A comprehensive overview of various urban freight tour models has been provided in Holguín-Veras et al. [23] and a system of models able to simulate urban freight-shipment tours to estimate freight vehicle origin–destination flows is presented in Nuzzolo and Comi [24]. Among those previous studies, a ring-sweep algorithm [5] is adopted in this research to estimate the total freight-delivery cost within various freight regions in the U.S. since we consider a large number of supply or demand points in delivery regions. Then, the amount of CO₂ emission production in the study regions caused by freight-delivery activities can be computed by applying appropriate emission factor [25]. Since the ring-sweep algorithm assumes freight demand points are homogeneous, the same amount of identical freight is required to be delivered from a single terminal in a freight region. However, this assumption might not be true in real-world situations, since customers in different industries comprise each freight demand point. Besides, multiple distribution centers can be observed in most real-world freight regions. Thus, in this study, the ring-sweep algorithm is modified to address these issues. We consider employees in wholesale trade, retail trade, and manufacturing industries to represent each freight demand point. Also, large numbers of truck and railroad terminals are included in the proposed model. To obtain the total cost for collecting the freight, we can assume the large number of supply points at an origin region (instead of demand points at a destination region) need to be served and the same approach can be applied.

3. Model Formulation

The ring-sweep algorithm is briefly introduced to explain the basic concept of the methodology in this study. Then, the original ring-sweep algorithm is modified to be applied to the regional freight-delivery problem.

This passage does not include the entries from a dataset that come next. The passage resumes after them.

Task: estimate the HSEsol result for HgMg2Se3 (Cc, No. 9).
Answer: computed Eg^dir 2.13 eV, bandgap calculated with spin–orbit coupling (SOC) 2.01 eV, volumetric mass density 5.05 g/cc and energy relative to the most stable decomposition products 26 meV per atom

Q: What does r2SCANh give for Nb4Li2O11 (C2/c, No. 15)?
A: The computed Eg^dir is 4.21 eV, the bandgap calculated with spin–orbit coupling (SOC) is 3.94 eV, the volumetric mass density is 4.58 g/cc and the energy relative to the most stable decomposition products is 47 meV per atom.

Q: What does HSE06 hybrid DFT give for Cd3Te2S (P3m1, No. 156)?
A: The computed Eg^dir is 0.98 eV.

Q: What does r2SCANh give for Ti2SrO5 (Pnma, No. 62)?
A: The computed Eg^dir is 4.40 eV, the bandgap calculated with spin–orbit coupling (SOC) is 4.37 eV, the volumetric mass density is 4.23 g/cc and the energy relative to the most stable decomposition products is 13 meV per atom.

Task: estimate the HSEsol result for ordered ZnSe0.25S0.75 (Pmn21, No. 31).
Answer: computed Eg^dir 3.09 eV, bandgap calculated with spin–orbit coupling (SOC) 3.03 eV, volumetric mass density 4.52 g/cc and energy relative to the most stable decomposition products 6 meV per atom

Q: What does r2SCAN0 give for YRb3F6 (P21/c, No. 14)?
A: The computed Eg^dir is 9.75 eV, the volumetric mass density is 3.70 g/cc and the energy relative to the most stable decomposition products is 9 meV per atom.

Q: What does r2SCAN0 give for TaInBa2O6 (Fm-3m, No. 225)?
A: The computed Eg^dir is 7.13 eV, the volumetric mass density is 7.86 g/cc and the energy relative to the most stable decomposition products is -81 meV per atom.

Task: estimate the HSE06 hybrid DFT result for Sr7W4O19 (C2/m).
Answer: computed Eg^dir 4.24 eV

As measured, InN (wurtzite, P63mc) has a band gap of 0.7 eV (298 K, approximate).
Q: What does r2SCAN meta-GGA give for rock-salt InN (Fm-3m, No. 225)?
A: The computed Eg^dir is 1.27 eV.

In experiments on Ga3Ba3N5 (C2/c), the density is 6.004 g/cm³ (monoclinic, calculated from X-ray cell).
Q: What does PBE0 give for Ga3Ba3N5 (C2/c, No. 15)?
A: The computed Eg^dir is 3.31 eV, the bandgap calculated with spin–orbit coupling (SOC) is 3.26 eV, the volumetric mass density is 6.02 g/cc and the energy relative to the most stable decomposition products is 8 meV per atom.

Task: estimate the HSE06 hybrid DFT result for HfNaCsTe3 (C2/c, No. 15).
Answer: computed Eg^dir 1.78 eV

In experiments on Al4SiO8 (mullite, Pbam), the band gap is 7.7 eV (single crystal, 2:1-mullite).
Q: What does HSE06 hybrid DFT give for Al4SiO8 (C2/m)?
A: The computed Eg^dir is 6.69 eV.

In the lab, HfSiO4 (I41/amd) shows a density of 7 g/cm³ (hafnon, zircon type).
Task: estimate the HSE06 hybrid DFT result for hafnon (HfSiO4).
Answer: computed Eg^dir 7.61 eV, volumetric mass density 6.94 g/cc and energy relative to the most stable decomposition products -22 meV per atom

Task: estimate the HSE06 hybrid DFT result for BaZn2O3 (Immm).
Answer: computed Eg^dir 3.76 eV

Task: estimate the HSE06 hybrid DFT result for SnCaBa (Pnma, No. 62).
Answer: computed Eg^dir 0.66 eV

Task: estimate the HSE06 hybrid DFT result for Ba3MgTa2O9 (P-3m1).
Answer: computed Eg^dir 5.05 eV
Simulation summary

Ag5Pd (space group R32, #155), in the unit cell of Ag5In by r²SCAN (remark: without LO-TO splitting) → highest Γ-point phonon frequency 146 cm^-1
MgYAuGa (space group F-43m, #216) by HSE (remark: without LO-TO splitting) → highest Γ-point phonon frequency 210 cm^-1
SrHgSi (space group P63/mmc, #194) by HSE12s → elastic stiffness constant C44 30.19 GPa, ν_H 0.210, longitudinal sound velocity v_l (polycrystalline) 3.821 km/s, polycrystalline transverse sound velocity 2.316 km/s, Debye temperature (elastic) 256.0 K
ScSn2NbO6 (space group Amm2, #38) by GGA-PBEsol → polycrystalline transverse sound velocity 2.603 km/s, Debye temperature (elastic) 363.1 K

3.1. Ring-Sweep Algorithm Review

The ring-sweep algorithm proposed by Newell and Daganzo [5] is based on an asymptotic approximation method, which assumes customer demand follows a continuous density function that may vary slowly over space. This algorithm is suitable for problems that involve a significantly large number of demand or supply points in the VRP. The fundamental idea of the algorithm is demonstrated in Figure 1, adapted from Ouyang [21].

Figure 1. Delivery zone construction and shipment activity example.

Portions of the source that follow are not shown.